**Exercise directions**:
Going by the CRIU thread below, explain in one or two sentences why the code looks for overmounts "on m's parent only".

+++ Source document

[CRIU] overmount confusion

Wed Apr 1 10:50:25 PDT 2015

Hi Pavel,

On Wed, Apr 01, 2015 at 06:00:33PM +0300, Pavel Emelyanov wrote:
> 
> >>>>> I patched it to have a to allow overmounts (i.e. skip this warning if
> >>>>> a flag is passed), but then it fails to open mount 122 with:
> >>>>>
> >>>>> (00.139107) Error (mount.c:762): The file system 0x29 (0x2a) tmpfs ./sys/fs/cgroup is inaccessible
> >>>>>
> >>>>> so it seems that the current overmount detection code is not
> >>>>> aggressive enough, since it only checks the sibling mounts instead of
> >>>>> the whole mount tree.
> >>>>
> >>>> I think the code is correct. We seek for overmounts on m's parent only
> >>>> because it m is overmounted by something higher, then the m's parent
> >>>> will be overmounted too and CRIU will detect this when checking m's
> >>>> parent itself.
> >>>
> >>> But shouldn't it detect the /sys/fs/cgroup case above?
> >>
> >> Well, I believe it is. You get the "is overmounted" message on unmodified
> >> CRIU sources, don't you?
> > 
> > Only for /sys/fs/cgroup/cgmanager (and I set a flag there to avoid
> > trying to do any work when dumping it later). For this one it doesn't
> > detect that it is overmounted, so that flag isn't set and my code
> > doesn't mount it.
> 
> Hm... The 22:/sys/fs/cgroup is not overmounted according to mountinfo.
> The directory itself has another mount on top of it (128'th one), but
> it doesn't count as overmount.

Oh, ok. I thought these were the same thing. Doesn't it at least have
the same problem (i.e. the underlying mount being inaccessable) and
potential set of solutions?

> >>>>> Two questions:
> >>>>>
> >>>>> 1. Should the overmount code actually check the whole tree? If so, I
> >>>>>    can send a patch.
> >>>>> 2. What can we do in the overmount case? As I understand it, the only
> >>>>>    answer is "add an --allow-overmounts flag and trust the user to
> >>>>>    know what she's doing". Is there something better?
> >>>>
> >>>> I'm not sure that hoping that user knows what he's doing would work.
> >>>> Upon restore we will have to do something with overmounted mounts
> >>>> anyway and ignoring them is probably not an option.
> >>>
> >>> I guess it works for my case (because I know that the stuff was
> >>> mounted before the container started, so there won't be any open
> >>> files in the undermount), but yeah, that doesn't work generally.

++++++
+++ Entries supplied

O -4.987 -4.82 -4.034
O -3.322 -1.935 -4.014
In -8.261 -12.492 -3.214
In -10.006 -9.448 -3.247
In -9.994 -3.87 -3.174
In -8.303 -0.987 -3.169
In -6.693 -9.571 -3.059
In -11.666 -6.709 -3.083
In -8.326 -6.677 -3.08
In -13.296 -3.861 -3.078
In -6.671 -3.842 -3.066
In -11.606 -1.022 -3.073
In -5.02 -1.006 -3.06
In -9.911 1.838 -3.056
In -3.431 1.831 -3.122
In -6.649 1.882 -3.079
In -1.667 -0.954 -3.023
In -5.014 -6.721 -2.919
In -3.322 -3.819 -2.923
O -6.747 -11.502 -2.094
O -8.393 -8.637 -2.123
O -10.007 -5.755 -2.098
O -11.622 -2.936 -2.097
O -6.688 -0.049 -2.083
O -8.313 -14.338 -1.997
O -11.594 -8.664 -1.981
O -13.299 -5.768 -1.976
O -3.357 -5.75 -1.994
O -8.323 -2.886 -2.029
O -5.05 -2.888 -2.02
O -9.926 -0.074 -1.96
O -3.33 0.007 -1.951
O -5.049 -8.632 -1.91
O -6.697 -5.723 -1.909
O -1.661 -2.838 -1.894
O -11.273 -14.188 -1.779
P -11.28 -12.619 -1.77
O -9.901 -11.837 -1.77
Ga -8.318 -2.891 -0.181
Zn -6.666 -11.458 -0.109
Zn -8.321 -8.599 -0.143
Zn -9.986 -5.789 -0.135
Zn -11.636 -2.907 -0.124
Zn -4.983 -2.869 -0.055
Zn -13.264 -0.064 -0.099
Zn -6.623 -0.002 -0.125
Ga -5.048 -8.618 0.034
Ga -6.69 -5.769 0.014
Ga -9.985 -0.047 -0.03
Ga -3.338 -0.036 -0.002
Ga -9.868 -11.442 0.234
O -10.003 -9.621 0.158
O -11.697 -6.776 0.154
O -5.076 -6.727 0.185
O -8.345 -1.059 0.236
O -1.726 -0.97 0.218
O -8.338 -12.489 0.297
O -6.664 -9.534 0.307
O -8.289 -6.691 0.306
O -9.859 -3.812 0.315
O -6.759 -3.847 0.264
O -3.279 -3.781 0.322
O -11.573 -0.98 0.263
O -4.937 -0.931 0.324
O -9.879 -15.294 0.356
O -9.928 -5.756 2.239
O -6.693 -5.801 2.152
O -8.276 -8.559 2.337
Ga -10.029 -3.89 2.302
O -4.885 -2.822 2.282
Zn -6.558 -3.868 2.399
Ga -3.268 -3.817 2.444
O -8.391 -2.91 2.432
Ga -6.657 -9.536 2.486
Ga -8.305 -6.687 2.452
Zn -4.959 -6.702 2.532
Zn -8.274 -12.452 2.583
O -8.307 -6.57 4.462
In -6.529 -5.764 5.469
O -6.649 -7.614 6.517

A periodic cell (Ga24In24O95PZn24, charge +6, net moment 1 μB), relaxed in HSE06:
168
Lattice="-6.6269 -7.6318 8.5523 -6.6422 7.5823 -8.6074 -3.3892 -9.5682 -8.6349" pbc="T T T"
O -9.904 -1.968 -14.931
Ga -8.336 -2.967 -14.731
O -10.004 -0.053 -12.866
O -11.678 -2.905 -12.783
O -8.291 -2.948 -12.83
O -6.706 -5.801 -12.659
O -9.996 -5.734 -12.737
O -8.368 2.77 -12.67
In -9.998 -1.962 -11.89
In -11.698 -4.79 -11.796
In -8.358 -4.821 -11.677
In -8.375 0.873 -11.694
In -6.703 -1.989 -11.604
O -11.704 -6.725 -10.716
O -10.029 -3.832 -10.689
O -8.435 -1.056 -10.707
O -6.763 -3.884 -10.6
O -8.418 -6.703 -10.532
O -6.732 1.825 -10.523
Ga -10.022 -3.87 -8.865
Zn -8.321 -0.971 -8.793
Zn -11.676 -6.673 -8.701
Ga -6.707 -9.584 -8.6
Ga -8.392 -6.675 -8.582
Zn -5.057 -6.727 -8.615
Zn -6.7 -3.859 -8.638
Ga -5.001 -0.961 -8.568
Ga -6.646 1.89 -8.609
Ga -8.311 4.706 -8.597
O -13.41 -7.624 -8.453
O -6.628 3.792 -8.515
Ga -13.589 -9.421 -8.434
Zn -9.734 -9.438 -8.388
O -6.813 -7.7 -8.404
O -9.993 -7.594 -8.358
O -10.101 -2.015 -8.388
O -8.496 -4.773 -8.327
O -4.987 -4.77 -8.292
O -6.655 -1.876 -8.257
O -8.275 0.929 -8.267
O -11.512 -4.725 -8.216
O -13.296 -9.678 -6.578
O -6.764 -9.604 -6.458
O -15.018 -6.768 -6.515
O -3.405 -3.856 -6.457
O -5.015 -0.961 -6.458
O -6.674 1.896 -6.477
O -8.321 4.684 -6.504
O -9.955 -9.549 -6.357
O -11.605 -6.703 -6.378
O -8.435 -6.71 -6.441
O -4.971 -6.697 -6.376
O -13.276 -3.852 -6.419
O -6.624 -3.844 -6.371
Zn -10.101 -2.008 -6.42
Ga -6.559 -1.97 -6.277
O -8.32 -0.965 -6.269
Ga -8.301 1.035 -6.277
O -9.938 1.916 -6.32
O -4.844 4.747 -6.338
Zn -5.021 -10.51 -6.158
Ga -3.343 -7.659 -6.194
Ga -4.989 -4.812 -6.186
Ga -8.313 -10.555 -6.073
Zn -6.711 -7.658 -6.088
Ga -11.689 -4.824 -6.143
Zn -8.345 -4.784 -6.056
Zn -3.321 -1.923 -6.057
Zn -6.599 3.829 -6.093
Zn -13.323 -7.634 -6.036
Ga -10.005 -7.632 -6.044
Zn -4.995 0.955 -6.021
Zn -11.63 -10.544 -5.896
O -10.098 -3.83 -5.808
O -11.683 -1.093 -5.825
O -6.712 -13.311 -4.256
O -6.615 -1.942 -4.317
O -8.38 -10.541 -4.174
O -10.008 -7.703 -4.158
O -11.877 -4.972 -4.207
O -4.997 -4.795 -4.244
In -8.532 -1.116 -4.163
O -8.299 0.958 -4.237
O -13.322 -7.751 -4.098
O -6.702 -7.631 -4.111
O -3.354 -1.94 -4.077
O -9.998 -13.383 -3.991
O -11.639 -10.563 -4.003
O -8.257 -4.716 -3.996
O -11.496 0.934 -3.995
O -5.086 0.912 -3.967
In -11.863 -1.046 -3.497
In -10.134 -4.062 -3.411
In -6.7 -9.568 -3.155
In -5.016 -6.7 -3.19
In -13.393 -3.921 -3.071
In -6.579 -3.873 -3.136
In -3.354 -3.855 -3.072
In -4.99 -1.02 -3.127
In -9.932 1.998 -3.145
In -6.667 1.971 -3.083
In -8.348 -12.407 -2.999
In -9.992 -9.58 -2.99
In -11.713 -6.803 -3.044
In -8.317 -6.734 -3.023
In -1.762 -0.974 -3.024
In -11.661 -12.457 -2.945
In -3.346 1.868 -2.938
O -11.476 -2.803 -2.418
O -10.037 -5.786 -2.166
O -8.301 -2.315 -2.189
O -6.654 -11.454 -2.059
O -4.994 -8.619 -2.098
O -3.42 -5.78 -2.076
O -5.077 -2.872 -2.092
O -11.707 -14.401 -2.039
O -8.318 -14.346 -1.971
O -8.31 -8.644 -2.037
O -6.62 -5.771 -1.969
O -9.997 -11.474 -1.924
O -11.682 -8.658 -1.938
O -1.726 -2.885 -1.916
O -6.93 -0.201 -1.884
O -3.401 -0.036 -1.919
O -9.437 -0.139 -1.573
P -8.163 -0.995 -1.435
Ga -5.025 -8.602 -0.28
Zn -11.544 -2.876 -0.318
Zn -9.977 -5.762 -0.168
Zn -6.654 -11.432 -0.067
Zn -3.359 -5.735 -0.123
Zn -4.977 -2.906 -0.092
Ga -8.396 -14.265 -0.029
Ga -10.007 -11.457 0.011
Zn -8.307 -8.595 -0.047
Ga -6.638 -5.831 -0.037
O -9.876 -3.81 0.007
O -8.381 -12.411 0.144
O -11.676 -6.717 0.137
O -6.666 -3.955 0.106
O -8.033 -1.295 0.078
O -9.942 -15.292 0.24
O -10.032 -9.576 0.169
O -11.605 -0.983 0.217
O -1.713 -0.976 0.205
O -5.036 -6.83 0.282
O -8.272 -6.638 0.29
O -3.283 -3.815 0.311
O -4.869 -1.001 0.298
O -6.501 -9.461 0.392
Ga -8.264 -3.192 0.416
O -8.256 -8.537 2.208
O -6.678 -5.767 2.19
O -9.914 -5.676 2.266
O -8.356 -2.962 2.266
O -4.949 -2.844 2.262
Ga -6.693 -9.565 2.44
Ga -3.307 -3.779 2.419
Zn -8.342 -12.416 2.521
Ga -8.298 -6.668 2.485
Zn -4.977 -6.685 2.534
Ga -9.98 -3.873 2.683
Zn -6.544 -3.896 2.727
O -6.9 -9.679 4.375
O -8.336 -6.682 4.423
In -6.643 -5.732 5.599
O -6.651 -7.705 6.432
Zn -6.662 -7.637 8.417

++++++
+++ Entries supplied

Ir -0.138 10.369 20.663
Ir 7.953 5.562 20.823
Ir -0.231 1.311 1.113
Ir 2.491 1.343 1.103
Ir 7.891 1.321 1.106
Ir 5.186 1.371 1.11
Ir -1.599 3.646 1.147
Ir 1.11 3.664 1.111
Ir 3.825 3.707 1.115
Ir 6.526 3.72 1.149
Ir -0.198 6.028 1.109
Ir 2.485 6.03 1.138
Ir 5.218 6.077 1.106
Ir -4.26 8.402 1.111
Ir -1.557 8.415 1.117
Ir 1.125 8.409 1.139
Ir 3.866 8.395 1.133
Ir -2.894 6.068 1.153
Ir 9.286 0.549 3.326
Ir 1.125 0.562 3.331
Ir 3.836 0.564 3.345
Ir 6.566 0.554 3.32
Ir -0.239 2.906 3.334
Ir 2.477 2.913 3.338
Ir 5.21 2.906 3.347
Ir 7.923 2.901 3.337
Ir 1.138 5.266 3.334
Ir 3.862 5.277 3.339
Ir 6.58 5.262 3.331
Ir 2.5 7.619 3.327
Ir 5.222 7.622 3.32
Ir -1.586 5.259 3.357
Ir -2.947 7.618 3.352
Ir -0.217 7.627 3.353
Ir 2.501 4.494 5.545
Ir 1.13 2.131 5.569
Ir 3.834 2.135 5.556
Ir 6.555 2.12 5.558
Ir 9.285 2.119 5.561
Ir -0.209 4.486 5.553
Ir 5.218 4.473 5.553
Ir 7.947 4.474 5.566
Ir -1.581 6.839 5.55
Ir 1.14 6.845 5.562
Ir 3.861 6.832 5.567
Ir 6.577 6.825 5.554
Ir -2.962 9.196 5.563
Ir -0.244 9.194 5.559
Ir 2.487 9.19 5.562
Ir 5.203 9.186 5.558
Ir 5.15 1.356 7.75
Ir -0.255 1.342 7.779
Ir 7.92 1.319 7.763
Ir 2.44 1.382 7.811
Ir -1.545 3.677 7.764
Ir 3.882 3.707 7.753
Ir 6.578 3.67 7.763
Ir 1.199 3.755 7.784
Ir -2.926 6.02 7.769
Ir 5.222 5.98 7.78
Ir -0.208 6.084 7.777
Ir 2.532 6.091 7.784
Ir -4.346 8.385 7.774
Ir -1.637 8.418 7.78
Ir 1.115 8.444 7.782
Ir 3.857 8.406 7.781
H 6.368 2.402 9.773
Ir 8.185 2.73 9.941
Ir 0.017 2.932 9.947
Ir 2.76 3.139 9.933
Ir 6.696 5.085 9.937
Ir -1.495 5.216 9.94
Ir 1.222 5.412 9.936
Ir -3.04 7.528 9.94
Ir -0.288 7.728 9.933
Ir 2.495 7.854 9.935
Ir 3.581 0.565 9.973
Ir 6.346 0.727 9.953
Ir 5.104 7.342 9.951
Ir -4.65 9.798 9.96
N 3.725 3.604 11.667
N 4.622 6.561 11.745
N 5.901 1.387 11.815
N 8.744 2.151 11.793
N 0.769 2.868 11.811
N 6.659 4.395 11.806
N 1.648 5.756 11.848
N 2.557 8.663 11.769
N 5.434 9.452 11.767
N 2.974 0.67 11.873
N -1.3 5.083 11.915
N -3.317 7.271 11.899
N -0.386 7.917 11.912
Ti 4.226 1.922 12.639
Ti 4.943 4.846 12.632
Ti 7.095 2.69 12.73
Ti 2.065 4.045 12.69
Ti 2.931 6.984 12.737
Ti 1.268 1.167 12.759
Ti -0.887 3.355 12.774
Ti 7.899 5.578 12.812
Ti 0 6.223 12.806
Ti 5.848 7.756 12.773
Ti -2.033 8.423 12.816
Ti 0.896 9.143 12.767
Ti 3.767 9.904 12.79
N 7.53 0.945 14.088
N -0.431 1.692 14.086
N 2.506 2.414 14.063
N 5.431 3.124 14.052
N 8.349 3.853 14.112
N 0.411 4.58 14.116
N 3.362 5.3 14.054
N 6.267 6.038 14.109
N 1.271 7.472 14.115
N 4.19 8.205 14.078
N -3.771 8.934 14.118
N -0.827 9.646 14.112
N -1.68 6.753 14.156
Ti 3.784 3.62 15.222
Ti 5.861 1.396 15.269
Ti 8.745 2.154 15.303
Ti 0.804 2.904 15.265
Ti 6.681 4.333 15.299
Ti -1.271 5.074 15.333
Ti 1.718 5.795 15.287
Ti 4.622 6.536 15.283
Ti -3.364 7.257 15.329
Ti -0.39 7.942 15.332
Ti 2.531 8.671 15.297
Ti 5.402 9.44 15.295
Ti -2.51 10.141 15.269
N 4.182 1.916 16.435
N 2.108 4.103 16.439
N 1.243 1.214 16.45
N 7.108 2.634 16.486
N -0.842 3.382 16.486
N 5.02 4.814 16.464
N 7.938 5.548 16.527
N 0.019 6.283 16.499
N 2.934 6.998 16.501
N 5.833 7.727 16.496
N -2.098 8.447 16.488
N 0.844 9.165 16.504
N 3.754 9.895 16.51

++++++
+++ Entries supplied

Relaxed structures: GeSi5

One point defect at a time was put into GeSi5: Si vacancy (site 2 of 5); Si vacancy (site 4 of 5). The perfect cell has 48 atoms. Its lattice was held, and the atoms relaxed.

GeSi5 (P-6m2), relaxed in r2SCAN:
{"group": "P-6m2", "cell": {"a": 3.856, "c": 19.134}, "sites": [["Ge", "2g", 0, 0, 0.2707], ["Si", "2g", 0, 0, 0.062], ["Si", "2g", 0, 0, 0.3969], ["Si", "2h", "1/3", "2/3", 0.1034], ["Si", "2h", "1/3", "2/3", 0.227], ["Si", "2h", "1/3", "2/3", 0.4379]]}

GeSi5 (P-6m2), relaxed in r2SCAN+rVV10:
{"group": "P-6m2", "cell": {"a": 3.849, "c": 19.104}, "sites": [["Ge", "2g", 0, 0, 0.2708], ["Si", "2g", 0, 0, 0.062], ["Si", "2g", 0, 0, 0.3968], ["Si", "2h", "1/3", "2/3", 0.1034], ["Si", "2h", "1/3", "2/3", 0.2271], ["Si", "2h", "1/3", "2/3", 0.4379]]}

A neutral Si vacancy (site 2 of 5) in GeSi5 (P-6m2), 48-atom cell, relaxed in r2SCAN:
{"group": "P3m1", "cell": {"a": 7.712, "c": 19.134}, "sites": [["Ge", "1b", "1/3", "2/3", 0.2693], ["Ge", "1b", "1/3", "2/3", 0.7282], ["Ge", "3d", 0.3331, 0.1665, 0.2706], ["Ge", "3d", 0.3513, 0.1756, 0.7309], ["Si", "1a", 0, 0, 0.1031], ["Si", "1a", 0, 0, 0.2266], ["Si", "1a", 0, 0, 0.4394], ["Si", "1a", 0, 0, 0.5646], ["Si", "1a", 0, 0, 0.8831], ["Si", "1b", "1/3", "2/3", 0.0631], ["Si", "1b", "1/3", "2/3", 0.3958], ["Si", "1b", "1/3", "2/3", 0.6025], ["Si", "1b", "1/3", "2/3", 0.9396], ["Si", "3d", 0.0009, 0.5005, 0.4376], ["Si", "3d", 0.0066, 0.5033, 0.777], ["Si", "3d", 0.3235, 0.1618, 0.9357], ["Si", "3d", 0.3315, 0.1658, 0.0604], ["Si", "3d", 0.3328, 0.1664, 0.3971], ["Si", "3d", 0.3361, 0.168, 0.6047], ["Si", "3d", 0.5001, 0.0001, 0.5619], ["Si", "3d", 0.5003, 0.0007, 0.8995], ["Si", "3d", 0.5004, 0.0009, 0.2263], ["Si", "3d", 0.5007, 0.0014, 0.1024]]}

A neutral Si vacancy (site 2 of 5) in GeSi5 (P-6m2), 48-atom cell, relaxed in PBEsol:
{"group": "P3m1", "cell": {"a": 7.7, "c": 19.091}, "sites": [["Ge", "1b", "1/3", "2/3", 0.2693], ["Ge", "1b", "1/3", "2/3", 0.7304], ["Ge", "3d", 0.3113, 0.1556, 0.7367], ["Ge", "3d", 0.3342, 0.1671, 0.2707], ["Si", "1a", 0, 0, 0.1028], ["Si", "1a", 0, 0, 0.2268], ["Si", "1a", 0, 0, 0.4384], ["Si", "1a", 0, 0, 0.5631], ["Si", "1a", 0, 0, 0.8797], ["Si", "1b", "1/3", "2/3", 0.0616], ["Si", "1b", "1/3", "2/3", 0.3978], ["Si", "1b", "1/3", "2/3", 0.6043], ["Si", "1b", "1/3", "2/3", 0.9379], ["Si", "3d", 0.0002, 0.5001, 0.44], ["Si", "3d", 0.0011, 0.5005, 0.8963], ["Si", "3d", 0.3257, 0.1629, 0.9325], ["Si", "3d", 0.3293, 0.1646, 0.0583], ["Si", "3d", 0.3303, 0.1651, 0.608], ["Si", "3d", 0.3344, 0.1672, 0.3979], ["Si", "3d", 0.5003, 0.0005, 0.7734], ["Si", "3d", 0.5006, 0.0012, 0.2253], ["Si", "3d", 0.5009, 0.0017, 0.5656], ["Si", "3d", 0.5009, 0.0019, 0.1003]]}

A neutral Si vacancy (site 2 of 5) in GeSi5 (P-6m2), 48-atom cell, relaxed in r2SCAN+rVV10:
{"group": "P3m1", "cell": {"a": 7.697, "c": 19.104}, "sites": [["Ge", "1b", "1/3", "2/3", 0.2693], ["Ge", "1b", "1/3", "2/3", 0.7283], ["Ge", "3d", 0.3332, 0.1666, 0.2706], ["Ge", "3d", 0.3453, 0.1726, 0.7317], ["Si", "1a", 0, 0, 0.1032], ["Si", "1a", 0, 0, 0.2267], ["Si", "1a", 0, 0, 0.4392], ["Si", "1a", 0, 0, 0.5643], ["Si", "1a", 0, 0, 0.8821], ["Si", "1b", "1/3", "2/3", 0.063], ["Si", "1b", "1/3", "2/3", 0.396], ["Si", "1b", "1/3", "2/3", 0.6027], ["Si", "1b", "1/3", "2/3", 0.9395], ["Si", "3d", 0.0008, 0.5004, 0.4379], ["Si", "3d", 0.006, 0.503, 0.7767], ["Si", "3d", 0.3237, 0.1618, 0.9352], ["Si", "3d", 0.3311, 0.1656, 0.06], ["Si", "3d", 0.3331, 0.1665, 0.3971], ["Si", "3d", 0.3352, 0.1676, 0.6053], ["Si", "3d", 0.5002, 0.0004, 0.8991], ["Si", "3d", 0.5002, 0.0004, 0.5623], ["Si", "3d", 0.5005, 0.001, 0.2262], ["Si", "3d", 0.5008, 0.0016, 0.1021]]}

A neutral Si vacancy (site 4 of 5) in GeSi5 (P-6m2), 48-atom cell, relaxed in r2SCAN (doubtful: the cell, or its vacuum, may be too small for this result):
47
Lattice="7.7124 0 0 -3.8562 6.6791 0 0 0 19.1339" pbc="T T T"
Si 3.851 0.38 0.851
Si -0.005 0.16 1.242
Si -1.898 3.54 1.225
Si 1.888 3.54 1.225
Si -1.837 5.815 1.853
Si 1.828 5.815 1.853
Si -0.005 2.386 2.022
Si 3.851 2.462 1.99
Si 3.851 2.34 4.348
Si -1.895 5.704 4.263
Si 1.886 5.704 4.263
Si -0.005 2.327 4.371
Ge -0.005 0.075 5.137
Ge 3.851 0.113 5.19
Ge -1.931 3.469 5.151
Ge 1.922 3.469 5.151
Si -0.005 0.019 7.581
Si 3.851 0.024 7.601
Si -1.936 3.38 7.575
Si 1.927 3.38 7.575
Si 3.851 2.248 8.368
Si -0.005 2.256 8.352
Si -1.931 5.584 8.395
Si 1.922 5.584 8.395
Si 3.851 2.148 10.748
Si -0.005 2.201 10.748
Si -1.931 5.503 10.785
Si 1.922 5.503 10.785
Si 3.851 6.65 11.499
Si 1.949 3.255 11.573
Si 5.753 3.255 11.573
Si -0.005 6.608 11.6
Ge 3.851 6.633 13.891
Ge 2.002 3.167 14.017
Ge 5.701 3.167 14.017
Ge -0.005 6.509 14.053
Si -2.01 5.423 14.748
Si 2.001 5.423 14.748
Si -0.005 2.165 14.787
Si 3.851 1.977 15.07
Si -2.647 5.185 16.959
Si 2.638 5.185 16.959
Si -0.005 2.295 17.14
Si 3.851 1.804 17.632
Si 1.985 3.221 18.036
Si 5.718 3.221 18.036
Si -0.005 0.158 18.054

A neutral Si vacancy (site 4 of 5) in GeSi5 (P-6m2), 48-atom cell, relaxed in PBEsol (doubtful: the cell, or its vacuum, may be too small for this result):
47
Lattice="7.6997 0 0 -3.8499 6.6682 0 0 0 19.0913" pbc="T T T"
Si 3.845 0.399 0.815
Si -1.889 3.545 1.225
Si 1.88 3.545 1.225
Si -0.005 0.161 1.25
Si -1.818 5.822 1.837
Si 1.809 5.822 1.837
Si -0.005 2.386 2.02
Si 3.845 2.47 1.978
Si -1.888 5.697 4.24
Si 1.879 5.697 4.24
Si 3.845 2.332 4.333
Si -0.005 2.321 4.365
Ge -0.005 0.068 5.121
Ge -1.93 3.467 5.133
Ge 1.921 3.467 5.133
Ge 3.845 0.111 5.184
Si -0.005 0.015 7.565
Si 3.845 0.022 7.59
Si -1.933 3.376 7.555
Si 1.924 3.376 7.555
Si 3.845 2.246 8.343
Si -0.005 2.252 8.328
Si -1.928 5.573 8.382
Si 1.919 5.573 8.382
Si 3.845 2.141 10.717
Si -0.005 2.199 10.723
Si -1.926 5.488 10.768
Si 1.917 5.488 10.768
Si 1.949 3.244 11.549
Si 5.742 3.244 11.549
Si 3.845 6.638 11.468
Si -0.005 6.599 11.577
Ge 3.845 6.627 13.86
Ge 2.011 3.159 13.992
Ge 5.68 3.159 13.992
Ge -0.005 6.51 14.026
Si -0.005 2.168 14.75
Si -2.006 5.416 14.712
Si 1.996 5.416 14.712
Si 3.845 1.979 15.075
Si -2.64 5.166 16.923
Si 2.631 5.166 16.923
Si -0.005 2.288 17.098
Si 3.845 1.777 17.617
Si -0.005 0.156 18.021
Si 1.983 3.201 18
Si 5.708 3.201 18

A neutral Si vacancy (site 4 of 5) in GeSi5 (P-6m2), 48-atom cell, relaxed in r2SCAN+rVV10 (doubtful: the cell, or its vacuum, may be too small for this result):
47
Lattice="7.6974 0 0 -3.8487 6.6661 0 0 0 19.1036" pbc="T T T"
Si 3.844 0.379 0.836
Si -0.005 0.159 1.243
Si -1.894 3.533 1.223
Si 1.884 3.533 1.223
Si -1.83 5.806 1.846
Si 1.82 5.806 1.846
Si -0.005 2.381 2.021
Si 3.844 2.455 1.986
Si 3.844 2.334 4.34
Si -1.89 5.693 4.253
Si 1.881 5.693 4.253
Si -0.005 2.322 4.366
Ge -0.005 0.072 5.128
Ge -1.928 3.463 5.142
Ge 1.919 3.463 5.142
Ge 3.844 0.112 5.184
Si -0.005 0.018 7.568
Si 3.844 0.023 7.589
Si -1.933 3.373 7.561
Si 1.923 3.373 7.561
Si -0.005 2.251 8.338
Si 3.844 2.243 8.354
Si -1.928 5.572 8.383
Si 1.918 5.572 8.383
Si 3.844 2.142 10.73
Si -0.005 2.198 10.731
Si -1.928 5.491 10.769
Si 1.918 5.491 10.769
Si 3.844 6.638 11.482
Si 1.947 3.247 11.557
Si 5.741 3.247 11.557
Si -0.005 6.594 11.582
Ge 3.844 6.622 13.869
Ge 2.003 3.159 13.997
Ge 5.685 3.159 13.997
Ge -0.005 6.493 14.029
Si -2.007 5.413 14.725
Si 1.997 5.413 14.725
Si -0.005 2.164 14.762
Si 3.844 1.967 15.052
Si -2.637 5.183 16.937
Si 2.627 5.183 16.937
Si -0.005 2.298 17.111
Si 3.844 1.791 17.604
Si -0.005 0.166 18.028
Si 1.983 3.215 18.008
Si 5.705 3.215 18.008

++++++

**Answer to this exercise**:
If m is overmounted by something higher up, then m's parent will be overmounted too. CRIU will catch that when it checks the parent itself.